Mayweather Mauls Corrales
Floyd Mayweather Jr.'s speed was dazzling. His power was unexpected.
Just when Mayweather seemed content to give Diego Corrales a boxing lesson for 12 rounds Saturday night, Mayweather unleashed a flurry of savage left hooks before finally stopping Corrales in the 10th round of their 130-pound showdown.
Corrales towered over Mayweather and was supposed to be the fearsome puncher, but it was Mayweather who knocked Corrales down five times to successfully defend his WBC super featherweight title against the former IBF champion.
"I just wanted to show who was the best in the world," Mayweather said.
He not only showed it against a fighter considered one of the best, but he did it with remarkable ease.
Mayweather danced and boxed and played with Corrales for six rounds, then suddenly knocked him down with the first punch of the seventh round. He wasn't done, using the same left hook to put Corrales down twice more in the round and two more times in the 10th round.
Corrales' corner finally asked referee Richard Steele to stop the fight after the fifth knockdown and, though the challenger complained fiercely, he was never in the fight.
"A champion should finish a fight as long as he keeps getting up. I kept getting up," Corrales said. "A fighter likes to go out on his back."
Corrales had just gotten up from the fifth knockdown when his corner waved a white towel and asked that the fight be stopped. Corrales protested, but referee Richard Steele waved the fight to a close at 2:19 of the 10th round.
The bad blood between the two fighters subsided in the aftermath, with Mayweather apologizing to Corrales for raising the issue of his arrest for allegedly beating his wife last year.
"I respect you as a fighter," Mayweather told Corrales. "What I said was only hype to sell some tickets."
Many in the crowd at the MGM Grand hotel-casino were booing in the first half of the fight as Mayweather danced and moved and used punches from all angles to build up a big lead through six rounds.
The boos turned to cheers, though, when Mayweather came out and floored Corrales with a left hook in the first punch of the seventh round. Corrales got up but Mayweather dropped him again with another left hook with 37 seconds left in the round and put him down a third time in the final seconds of the round.
"We knew all along the left hook would be the damaging punch," said Mayweather's trainer, Roger Mayweather.
Corrales came back to land a few effective punches in the next few rounds, but Mayweather was simply too much. He knocked Corrales down with another left hook midway through the final round, and put him down with a right hand after Corrales got up again.
Corrales got to his feet, but his corner had had enough.
"Chico was a lost man out there," said Mayweather's manager, James Prince. "But he gave it everythin he had."
Mayweather's dominance and the inability of Corrales to land any effective punches was shown in the statistics compiled by Compubox. Corrales landed only 60 of 205 punches, and never landed more than nine punches in a single round. Mayweather landed 220 of 414 punches.
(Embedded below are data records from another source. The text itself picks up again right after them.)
ML-r²SCAN+rVV10 gives 2L-PbP₂S₆ (remark: this method failed a lab check) a work of separation of 0.232 J/m².
ML-r²SCAN gives the a-SiO₂/a-HfO₂ interface with In–Cs oxide interlayer (cation ratio 50:50, total cation dose 3.6×10¹⁴ cm⁻²) (remark: a learned potential made the glass; this method failed a lab check; the HfO2 is largely crystalline) a threshold shift of -1.249 V.
ML-r²SCAN gives Hf₂Pd₂AlSb (I4̄2d) (at 300 K) an isotopically pure lattice thermal conductivity of 12.1 W/(m K).
ML-HSE gives HgCdTe2 (R3m) an estimated band gap of 0.52 eV.
ML-DD-RSH-CAM predicts that antisite Te on the Hg sublattice in HgCa₃Te₄ (P4̄m2) (remark: further charges may be stable) has a transition level above valence band (+1/0) of 0.85 eV.
ML-r²SCAN+U predicts that YCoSO6 (P21/c) (remark: without LO-TO splitting) has a highest zone-center phonon frequency of 1087 cm⁻¹.
ML-r²SCAN, averaged at 300 K, over all directions predicts that In₄CTe₄ (Pa3̄) has a mean hole mass of 0.93 mₑ.
an ML model of a dielectric-dependent hybrid+SOC predicts that β-Al1.25In0.25Ga0.5O3/β-In0.25Ga1.75O3 on β-Al0.5In0.5GaO3(−201) (remark: this method failed a lab check) has a hole barrier from the first layer into the second of -0.22 eV.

"Mayweather fought a smart fight," Corrales said. "I kept on trucking. I kept on coming forward."
Mayweather improved to 25-0 with 18 knockouts, and more importantly won the right to a six-fight deal with HBO that could pay him $15 million with the win. Corrales, a former IBF 130-pound champion, fell to 33-1.
Both boxers weighed the 130-pound class limit.
In a second title fight, WBC lightweight champion Jose Luis Castillo retained his title by stopping former champion Cesar Bazan at 2:54 of the sixth round.
Castillo showed no effects of having to lose 2 pounds the day earlier to make the 135-pound weight limit in dropping Bazan with a left hook in the fifth round and putting him down again with a left midway through the sixth round.
Bazan, 134 1/2, got up both times, but referee Vic Drakulich finally stopped the fight with the challenger taking punishment on the ropes.
It was the first successful title defense for Castillo, who won the title from Steve Johnston last June and kept it in a rematch with Johnston Sept. 15.
"He's very strong," Bazan said. "He'll be champion a long time."
Castillo, 135, of Mexico, improved to 42-4-1 with 38 knockouts. Bazan, also of Mexico, dropped to 38-4-1.